Mege OTA and greengrass demo together

TJirsch wrote on September 24, 2019:

I have tried to share a MQTT Connection via Greengrass with the OTA Agent.
From what I see, you get the same errors as I do:


"438 3328 [OTA Task] [OTA_CheckForUpdate] Failed to publish MQTT message."

This message corresponds to a message on greengrass(from my logs):

"[2019-09-25T00:26:08.19+02:00][ERROR]-MQTT QoS Error: Greengrass does not support QoS 1."

The message in the greengrass logs always occurs near the message on the esp32 from the OTA Task.

The OTA Task wants to use QOS1, Greengrass only supports QOS0, so , OTA over GG, no can do.
Look in the greengrass logs for yourself with:
tail -f /greengrass/ggc/var/log/system/*.log /greengrass/ggc/var/log/system/localwatch/localwatch.log

If you supply the OTA Agent with a MQTT Connection directly to the IoT Backend, all is fine, you can use the same client id/certs etc. in this case.

*About this task*.
Using the forum thread on OTA and Greengrass, answer these questions in short form.
1. On what date did TJirsch write the post?
2. Which QoS level does the OTA Task want to use, and which one is the only level Greengrass supports?
3. To what should the OTA Agent's MQTT Connection go directly so that all is fine?

*Data under study*.
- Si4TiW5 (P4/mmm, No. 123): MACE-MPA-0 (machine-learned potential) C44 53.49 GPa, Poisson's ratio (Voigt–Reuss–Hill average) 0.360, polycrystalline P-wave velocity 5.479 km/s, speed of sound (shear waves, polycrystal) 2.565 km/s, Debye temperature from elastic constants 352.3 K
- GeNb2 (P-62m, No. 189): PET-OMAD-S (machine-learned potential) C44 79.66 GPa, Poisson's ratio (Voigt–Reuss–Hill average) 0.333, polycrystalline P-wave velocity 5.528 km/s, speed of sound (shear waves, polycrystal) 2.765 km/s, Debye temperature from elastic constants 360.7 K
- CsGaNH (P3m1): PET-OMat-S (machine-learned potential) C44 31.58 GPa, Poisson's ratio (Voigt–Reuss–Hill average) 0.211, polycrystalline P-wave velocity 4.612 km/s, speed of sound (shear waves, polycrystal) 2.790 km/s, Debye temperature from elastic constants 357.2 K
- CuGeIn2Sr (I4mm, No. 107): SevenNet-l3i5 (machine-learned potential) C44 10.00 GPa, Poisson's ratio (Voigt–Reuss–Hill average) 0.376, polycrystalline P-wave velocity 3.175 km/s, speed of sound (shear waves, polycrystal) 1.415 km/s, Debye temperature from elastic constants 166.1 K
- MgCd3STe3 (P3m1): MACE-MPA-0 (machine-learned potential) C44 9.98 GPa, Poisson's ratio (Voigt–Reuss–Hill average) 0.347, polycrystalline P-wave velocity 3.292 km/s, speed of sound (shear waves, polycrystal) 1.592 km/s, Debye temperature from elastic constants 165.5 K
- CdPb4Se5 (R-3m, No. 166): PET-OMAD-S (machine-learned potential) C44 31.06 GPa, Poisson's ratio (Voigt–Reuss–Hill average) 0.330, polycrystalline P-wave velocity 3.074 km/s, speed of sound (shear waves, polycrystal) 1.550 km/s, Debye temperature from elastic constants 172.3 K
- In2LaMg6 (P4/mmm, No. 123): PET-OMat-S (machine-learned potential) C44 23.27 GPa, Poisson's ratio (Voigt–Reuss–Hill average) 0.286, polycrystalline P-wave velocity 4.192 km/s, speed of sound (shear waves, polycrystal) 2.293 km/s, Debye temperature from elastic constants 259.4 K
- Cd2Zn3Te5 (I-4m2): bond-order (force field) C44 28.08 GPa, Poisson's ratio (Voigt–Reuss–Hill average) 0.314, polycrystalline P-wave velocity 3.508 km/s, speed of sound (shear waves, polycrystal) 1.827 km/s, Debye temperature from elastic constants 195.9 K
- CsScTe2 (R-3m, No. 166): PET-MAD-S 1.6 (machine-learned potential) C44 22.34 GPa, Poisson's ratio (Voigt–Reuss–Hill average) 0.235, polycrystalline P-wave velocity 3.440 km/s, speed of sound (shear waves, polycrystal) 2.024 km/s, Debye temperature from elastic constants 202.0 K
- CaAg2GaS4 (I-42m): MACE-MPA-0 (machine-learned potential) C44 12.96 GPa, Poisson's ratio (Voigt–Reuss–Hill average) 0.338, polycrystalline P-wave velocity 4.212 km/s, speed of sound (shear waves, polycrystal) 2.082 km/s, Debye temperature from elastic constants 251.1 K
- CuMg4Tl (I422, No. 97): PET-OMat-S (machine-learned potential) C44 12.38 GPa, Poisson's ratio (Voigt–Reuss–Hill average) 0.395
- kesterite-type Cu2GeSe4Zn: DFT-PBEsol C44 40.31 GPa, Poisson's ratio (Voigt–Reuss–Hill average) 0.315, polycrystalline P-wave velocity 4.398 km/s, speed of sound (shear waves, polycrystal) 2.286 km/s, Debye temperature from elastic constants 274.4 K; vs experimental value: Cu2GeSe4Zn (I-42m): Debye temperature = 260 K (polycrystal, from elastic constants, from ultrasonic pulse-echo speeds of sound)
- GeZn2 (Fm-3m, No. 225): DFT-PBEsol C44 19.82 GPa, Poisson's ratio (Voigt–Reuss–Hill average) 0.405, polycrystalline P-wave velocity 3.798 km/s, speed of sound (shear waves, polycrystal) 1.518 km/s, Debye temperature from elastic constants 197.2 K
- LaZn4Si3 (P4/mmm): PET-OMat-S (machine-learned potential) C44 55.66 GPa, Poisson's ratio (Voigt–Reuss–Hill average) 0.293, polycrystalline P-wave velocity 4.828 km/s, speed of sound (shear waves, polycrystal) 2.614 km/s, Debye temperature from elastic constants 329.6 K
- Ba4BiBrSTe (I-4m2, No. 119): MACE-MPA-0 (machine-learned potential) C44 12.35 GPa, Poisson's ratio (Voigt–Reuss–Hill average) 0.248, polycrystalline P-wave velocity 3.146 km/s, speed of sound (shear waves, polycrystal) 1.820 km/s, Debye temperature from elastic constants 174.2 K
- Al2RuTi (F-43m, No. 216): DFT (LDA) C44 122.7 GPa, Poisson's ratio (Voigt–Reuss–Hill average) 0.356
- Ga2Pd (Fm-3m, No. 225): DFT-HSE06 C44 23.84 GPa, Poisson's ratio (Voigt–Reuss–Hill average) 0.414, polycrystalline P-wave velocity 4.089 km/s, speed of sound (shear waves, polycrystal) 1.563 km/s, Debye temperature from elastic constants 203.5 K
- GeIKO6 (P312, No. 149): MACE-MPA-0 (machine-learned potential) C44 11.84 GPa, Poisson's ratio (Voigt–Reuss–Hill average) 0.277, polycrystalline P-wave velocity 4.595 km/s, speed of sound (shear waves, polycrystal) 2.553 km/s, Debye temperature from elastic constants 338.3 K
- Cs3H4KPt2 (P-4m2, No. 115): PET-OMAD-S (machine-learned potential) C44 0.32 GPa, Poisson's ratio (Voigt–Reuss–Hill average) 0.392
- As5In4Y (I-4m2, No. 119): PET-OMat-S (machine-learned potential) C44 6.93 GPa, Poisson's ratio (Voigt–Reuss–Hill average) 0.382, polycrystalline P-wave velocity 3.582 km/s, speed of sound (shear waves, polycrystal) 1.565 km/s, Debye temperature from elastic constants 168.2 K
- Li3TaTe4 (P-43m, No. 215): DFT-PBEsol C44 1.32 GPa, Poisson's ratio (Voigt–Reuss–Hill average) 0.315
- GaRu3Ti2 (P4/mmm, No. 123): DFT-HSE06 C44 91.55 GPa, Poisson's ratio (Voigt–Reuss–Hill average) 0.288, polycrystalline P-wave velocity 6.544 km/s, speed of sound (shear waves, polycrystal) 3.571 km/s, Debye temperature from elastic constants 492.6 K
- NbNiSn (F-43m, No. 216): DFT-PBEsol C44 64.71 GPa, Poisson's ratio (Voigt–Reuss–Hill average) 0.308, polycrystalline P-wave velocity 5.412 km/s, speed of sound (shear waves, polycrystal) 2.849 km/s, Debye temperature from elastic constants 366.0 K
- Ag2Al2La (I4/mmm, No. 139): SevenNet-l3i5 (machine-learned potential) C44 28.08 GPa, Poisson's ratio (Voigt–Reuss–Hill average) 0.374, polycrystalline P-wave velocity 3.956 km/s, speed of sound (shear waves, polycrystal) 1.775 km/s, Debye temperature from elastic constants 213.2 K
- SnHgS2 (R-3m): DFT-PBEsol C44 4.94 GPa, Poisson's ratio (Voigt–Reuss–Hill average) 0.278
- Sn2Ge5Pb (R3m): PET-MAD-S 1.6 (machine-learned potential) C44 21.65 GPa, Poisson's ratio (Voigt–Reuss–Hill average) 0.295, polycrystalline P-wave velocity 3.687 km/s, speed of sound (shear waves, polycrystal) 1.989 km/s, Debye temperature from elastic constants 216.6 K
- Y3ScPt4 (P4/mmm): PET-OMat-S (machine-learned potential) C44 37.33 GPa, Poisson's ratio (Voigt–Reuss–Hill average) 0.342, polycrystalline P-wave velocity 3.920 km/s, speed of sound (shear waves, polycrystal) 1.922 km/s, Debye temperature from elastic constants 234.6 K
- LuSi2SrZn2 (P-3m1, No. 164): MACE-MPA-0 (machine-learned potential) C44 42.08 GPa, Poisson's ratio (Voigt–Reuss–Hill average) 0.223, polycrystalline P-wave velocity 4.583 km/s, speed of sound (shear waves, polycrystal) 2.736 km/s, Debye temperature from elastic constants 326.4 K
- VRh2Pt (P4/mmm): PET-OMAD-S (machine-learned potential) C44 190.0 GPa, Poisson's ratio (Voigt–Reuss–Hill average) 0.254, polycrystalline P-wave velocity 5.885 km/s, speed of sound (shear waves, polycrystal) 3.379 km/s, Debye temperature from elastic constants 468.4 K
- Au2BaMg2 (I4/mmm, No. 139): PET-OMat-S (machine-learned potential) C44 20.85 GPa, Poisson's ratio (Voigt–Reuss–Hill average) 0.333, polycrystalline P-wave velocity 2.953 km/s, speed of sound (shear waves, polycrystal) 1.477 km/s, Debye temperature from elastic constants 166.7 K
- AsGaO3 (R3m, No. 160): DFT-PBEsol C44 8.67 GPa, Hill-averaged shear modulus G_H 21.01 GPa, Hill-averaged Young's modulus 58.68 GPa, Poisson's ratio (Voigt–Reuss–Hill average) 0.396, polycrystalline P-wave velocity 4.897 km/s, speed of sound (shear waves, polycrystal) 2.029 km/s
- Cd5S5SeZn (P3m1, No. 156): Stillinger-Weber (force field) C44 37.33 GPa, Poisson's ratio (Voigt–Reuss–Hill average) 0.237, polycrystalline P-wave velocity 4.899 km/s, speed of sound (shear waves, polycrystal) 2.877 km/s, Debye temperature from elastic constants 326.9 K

==

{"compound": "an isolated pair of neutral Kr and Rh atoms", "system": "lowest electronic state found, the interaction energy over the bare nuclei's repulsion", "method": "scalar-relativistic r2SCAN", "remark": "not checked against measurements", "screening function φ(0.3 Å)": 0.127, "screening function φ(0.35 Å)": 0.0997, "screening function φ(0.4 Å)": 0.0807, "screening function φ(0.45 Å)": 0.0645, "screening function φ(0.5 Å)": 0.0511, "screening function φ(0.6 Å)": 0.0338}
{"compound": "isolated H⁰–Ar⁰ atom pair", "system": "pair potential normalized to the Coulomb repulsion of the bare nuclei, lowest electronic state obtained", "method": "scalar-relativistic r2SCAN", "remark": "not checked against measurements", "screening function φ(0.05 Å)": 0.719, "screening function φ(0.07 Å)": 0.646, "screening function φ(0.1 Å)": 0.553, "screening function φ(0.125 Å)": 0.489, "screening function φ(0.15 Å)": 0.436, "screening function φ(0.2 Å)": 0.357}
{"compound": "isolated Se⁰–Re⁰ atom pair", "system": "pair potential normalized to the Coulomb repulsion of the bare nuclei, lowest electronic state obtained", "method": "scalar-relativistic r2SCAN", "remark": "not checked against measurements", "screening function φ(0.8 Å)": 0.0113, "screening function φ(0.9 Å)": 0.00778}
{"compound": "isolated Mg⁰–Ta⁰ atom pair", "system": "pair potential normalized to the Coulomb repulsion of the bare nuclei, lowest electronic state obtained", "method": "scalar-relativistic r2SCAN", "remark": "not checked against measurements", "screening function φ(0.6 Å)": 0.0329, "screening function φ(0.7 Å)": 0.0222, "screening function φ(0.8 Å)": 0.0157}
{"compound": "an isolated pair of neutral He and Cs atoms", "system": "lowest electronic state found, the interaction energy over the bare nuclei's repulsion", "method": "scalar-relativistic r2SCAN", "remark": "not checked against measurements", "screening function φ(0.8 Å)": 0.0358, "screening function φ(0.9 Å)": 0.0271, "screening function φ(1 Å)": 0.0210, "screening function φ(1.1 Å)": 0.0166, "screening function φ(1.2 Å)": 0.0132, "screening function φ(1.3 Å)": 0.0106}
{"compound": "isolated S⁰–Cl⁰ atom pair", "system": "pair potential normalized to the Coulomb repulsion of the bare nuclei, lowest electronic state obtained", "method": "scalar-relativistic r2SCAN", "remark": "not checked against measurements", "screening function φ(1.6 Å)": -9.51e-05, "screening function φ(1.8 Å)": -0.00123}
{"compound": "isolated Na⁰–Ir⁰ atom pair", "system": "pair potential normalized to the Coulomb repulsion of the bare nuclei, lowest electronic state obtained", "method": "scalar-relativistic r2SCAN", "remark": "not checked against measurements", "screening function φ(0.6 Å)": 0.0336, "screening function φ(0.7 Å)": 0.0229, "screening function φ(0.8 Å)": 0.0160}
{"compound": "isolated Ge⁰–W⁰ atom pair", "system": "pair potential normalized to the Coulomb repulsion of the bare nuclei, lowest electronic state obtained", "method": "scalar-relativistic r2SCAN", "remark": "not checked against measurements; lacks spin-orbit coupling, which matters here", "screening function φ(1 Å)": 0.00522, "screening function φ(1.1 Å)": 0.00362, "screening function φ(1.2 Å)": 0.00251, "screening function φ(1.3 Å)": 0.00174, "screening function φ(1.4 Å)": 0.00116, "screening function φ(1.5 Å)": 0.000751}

*Task output*.
1. September 24, 2019
2. The OTA Task wants to use QOS1; Greengrass only supports QOS0.
3. The IoT Backend